— WHAT NEEDS TO BE DONE —
Use the text on updating GridFS files to answer these questions.
1. On what date was the post published?
2. Under which operating system does Wouter say that Apache sometimes crashes?
3. According to the list of reasons for storing files in the database, what do you get automatically if you set up replication?

— EXCERPTED TEXT —

==*==

Mongo Mailbag #2: Updating GridFS Files

kchodorowFebruary 11, 2010Mongo MailbagGridFS, MongoDB, PHP

Welcome to week two of Mongo Mailbag, where I take a question from the Mongo mailing list and answer it in more detail. If you have a question you’d like to see answered in excruciating detail, feel free to email it to me.

Is it possible (with the PHP driver) to storeBytes into GridFS (for example CSS data), and later change that data?!

I get some strange behavior when passing an existing _id value in the $extra array of MongoGridFS::storeBytes, sometimes Apache (under Windows) crashes when reloading the file, sometimes it doesn’t seem to be updated at all.

So I wonder, is it even possible to update files in GridFS?! 🙂

-Wouter

If you already understand GridFS, feel free to skip to the last section. For everyone else…

Intro to GridFS

GridFS is the standard way MongoDB drivers handle files; a protocol that allows you to save an arbitrarily large file to the database. It’s not the only way, it’s not the best way (necessarily), it’s just the built-in way that all of the drivers support. This means that you can use GridFS to save a file in Ruby and then retrieve it using Perl and visa versa.

Why would you want to store files in the database? Well, it can be handy for a number of reasons:

If you set up replication, you’ll have automatic backups of your files.
You can keep millions of files in one (logical) directory… something most filesystems either won’t allow or aren’t good at.
You can keep information associated with the file (who’s edited it, download count, description, etc.) right with the file itself.
You can easily access info from random sections of large files, another thing traditional file tools aren’t good at.

==*==

— DATA SECTION —
Computed values

Formula & Space group & Case & measured & Method & Remark & Result \\
\hline
rhombohedral InGaMgO₄ & R3m & (112̄0) surface plane, 5.0 Å film & - & DFT-PBEsol & - & surface energy 1.27 J/m2 \\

==*==

— OUTPUT OF THE EXERCISE —
1. February 11, 2010
2. Windows
3. Backups of your files